**TASK TO COMPLETE**
Only the number is needed: how many lines of the entries below contain the word "diffraction".

*** Opening of TASK INPUT ***

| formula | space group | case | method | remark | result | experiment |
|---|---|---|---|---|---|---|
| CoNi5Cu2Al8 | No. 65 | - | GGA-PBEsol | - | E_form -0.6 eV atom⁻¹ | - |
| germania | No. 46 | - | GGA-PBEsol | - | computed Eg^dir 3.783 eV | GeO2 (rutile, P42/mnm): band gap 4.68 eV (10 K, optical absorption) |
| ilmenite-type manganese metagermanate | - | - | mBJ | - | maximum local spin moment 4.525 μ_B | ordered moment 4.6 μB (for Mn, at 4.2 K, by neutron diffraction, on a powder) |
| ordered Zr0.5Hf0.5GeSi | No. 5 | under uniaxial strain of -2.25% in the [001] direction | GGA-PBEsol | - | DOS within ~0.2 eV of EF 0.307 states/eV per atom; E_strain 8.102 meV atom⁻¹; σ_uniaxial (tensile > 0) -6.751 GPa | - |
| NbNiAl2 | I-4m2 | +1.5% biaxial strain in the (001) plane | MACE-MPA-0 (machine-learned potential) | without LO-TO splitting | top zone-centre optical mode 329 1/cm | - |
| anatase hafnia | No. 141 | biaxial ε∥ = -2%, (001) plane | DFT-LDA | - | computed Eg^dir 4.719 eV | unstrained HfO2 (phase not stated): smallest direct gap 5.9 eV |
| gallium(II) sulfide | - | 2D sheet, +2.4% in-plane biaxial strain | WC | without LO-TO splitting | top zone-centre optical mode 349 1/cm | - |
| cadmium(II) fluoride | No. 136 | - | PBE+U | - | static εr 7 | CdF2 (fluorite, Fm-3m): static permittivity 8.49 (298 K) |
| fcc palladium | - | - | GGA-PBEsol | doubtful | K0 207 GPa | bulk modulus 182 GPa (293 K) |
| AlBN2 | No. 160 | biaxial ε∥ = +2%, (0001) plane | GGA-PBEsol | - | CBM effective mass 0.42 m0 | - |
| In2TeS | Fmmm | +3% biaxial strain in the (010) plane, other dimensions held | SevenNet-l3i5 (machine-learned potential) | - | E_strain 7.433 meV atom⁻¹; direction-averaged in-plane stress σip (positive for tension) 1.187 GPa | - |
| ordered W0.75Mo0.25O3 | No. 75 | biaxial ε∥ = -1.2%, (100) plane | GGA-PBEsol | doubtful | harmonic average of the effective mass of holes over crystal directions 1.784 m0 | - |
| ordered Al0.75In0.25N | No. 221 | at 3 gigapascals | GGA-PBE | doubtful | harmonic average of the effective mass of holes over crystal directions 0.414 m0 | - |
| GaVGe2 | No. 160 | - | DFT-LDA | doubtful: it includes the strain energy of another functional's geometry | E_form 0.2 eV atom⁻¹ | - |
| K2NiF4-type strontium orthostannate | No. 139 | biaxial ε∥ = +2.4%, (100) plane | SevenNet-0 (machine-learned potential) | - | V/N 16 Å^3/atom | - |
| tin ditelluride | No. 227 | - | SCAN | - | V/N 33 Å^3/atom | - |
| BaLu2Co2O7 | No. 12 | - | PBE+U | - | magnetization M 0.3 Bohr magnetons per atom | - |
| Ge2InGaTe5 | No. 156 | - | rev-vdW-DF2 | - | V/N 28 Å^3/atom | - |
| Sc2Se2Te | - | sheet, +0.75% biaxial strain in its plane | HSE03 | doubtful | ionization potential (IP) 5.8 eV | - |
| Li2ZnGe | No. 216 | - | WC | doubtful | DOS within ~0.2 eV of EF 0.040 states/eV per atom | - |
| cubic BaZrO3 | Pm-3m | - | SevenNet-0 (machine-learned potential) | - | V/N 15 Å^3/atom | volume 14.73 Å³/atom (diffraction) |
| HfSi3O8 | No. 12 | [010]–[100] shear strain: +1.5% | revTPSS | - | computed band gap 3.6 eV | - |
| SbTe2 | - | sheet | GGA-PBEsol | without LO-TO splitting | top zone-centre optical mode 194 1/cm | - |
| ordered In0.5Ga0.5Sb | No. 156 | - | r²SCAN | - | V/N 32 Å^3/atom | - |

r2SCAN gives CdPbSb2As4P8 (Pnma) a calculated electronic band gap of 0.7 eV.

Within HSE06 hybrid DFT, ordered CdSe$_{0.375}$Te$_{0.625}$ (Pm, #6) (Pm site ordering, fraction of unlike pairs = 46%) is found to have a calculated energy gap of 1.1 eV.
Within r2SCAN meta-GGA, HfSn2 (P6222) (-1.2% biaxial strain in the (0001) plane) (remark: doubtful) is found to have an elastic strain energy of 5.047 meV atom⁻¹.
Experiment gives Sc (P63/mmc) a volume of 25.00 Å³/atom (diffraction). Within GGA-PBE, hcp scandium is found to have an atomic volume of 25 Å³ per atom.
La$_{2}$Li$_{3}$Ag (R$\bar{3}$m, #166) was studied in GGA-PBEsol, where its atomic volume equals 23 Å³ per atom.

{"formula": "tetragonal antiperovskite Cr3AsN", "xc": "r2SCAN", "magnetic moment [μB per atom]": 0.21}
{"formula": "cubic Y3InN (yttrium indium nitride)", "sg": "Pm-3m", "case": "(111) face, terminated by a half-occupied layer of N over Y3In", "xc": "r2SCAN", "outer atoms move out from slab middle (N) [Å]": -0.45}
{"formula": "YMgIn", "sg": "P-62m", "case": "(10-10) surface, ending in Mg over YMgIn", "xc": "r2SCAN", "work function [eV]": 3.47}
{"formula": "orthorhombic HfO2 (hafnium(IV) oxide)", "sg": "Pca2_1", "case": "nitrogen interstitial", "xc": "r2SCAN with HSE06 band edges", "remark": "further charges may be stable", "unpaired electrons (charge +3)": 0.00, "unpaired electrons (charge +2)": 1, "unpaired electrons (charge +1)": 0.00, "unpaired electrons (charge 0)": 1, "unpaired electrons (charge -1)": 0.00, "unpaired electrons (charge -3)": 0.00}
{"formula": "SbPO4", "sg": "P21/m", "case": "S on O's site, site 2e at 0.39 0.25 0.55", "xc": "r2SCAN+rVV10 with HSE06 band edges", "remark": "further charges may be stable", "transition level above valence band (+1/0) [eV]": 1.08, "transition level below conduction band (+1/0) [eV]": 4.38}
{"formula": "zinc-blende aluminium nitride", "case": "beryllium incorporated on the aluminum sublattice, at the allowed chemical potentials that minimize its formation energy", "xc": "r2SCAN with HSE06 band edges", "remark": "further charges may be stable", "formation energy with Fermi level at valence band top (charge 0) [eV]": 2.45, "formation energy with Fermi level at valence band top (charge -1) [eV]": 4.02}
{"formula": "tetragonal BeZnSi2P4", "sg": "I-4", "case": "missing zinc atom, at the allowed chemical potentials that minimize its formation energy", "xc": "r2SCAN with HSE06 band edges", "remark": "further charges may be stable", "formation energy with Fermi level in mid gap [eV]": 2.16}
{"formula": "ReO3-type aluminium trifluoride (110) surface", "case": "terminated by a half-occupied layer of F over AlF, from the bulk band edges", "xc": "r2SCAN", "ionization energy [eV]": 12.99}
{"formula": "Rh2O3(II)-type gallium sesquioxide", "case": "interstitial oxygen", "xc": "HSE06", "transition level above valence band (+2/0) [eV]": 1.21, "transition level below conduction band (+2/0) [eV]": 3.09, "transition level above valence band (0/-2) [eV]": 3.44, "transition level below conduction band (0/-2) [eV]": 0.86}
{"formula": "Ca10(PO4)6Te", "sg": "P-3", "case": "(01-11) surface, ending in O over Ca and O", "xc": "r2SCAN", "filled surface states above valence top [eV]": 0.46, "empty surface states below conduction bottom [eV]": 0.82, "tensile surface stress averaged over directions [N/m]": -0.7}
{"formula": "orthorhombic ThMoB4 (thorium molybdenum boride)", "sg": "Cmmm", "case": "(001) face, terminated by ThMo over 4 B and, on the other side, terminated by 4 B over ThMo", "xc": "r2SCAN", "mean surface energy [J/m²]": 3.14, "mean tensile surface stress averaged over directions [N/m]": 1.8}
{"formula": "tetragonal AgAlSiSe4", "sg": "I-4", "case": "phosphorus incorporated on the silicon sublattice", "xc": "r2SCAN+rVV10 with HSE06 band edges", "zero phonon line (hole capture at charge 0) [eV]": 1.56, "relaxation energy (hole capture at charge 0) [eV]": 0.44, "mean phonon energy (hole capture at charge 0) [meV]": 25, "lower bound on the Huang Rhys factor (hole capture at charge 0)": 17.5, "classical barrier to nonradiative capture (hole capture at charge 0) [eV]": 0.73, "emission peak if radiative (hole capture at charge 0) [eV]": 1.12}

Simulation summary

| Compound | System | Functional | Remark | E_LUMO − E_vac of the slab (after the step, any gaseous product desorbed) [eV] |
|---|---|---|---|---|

*** Close of TASK INPUT ***

**TASK OUTPUT**
3